Aim of the exercise:
Return, exactly and in full, the lines of the records below starting at the one with "Pd₇Sn₃ (#12); PET-OMat-S" and ending at the one with "ordered InP₀.₅Sb₀.₅ (#26);", and no other lines.

** Opening Supplied entries block **

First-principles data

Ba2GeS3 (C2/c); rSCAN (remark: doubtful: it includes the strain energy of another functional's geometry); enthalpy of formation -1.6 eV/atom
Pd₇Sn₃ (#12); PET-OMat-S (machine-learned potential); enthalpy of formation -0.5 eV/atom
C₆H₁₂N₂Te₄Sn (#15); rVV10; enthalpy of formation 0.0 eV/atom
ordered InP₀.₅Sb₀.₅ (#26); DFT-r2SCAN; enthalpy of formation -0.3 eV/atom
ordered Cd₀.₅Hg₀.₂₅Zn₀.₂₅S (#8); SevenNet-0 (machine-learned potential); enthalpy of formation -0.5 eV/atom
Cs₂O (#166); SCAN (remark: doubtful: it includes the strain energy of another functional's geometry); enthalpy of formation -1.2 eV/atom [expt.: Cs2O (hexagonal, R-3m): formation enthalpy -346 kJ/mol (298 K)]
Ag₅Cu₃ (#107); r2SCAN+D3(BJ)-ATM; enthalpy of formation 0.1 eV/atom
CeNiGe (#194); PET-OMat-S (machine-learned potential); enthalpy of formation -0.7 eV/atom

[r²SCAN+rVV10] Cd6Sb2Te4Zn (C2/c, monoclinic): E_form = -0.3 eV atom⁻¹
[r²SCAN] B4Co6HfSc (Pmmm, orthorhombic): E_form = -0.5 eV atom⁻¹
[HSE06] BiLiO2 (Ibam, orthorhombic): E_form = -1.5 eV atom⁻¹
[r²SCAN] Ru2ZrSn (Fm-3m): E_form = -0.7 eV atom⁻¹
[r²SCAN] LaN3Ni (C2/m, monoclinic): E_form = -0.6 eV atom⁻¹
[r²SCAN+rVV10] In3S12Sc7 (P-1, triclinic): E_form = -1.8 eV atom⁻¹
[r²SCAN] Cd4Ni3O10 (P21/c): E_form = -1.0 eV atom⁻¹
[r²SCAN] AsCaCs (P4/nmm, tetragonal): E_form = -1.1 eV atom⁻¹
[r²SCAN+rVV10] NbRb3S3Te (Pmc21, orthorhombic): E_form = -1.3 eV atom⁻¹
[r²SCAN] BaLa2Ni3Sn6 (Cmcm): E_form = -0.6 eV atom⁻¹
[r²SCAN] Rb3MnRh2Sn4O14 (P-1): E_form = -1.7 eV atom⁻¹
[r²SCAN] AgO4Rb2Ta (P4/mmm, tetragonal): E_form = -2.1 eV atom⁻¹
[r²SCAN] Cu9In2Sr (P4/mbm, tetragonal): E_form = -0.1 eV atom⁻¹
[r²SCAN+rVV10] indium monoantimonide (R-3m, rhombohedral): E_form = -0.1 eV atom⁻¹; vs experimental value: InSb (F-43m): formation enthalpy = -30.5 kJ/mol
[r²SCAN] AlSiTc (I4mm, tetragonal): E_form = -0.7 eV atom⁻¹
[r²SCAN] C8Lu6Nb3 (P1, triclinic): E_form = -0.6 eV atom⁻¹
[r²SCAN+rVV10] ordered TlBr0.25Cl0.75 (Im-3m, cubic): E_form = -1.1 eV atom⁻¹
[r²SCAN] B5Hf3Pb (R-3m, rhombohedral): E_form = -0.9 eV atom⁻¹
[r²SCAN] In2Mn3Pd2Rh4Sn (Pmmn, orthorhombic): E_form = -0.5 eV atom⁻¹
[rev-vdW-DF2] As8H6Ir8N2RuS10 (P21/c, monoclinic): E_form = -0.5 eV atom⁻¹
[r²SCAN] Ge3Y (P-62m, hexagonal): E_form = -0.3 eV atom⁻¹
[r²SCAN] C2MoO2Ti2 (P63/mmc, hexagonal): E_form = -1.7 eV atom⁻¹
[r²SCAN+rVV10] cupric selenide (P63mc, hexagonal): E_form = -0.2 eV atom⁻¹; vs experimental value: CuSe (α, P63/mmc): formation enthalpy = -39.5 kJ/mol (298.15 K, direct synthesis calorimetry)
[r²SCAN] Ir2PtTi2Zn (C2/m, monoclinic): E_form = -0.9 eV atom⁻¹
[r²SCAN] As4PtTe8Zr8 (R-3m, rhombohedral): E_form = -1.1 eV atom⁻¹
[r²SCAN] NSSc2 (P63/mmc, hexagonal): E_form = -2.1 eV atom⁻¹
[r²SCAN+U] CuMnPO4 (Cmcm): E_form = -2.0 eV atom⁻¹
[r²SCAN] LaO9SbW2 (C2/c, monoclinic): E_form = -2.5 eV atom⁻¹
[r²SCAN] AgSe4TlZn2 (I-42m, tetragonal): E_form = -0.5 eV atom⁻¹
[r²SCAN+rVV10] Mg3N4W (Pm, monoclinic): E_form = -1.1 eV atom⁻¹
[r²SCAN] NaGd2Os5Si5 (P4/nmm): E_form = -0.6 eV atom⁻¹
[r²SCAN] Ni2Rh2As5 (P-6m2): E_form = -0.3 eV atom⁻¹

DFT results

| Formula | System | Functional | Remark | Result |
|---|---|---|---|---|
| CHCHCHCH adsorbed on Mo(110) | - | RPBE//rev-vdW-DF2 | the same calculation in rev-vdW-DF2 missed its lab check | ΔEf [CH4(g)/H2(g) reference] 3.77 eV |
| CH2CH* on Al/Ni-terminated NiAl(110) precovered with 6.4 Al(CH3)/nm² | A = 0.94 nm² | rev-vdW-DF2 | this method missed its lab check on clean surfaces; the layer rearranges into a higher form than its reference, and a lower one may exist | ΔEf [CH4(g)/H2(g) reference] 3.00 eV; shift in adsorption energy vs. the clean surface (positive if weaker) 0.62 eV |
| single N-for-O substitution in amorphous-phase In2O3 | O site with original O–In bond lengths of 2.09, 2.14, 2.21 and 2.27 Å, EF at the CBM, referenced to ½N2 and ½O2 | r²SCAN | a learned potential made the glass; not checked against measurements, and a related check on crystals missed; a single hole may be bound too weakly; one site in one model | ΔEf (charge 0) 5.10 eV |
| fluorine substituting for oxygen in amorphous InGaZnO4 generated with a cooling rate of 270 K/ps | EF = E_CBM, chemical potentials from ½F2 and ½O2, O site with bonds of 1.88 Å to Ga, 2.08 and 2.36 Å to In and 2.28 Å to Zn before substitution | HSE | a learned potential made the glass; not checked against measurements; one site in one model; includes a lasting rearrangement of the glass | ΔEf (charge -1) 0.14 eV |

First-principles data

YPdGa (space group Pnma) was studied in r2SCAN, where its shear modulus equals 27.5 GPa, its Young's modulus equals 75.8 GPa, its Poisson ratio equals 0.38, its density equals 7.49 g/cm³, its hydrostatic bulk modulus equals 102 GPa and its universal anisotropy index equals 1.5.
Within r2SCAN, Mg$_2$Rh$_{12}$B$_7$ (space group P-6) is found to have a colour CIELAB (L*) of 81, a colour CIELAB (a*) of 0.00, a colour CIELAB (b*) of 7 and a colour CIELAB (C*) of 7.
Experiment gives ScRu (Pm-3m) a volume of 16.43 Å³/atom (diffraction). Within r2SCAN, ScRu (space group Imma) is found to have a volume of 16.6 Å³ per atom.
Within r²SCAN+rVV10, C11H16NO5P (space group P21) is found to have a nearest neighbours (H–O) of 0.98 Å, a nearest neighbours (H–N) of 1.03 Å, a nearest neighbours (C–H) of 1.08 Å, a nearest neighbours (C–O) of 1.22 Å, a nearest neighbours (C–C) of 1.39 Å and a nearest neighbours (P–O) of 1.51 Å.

** Closing Supplied entries block **

Solution:
Pd₇Sn₃ (#12); PET-OMat-S (machine-learned potential); enthalpy of formation -0.5 eV/atom
C₆H₁₂N₂Te₄Sn (#15); rVV10; enthalpy of formation 0.0 eV/atom
ordered InP₀.₅Sb₀.₅ (#26); DFT-r2SCAN; enthalpy of formation -0.3 eV/atom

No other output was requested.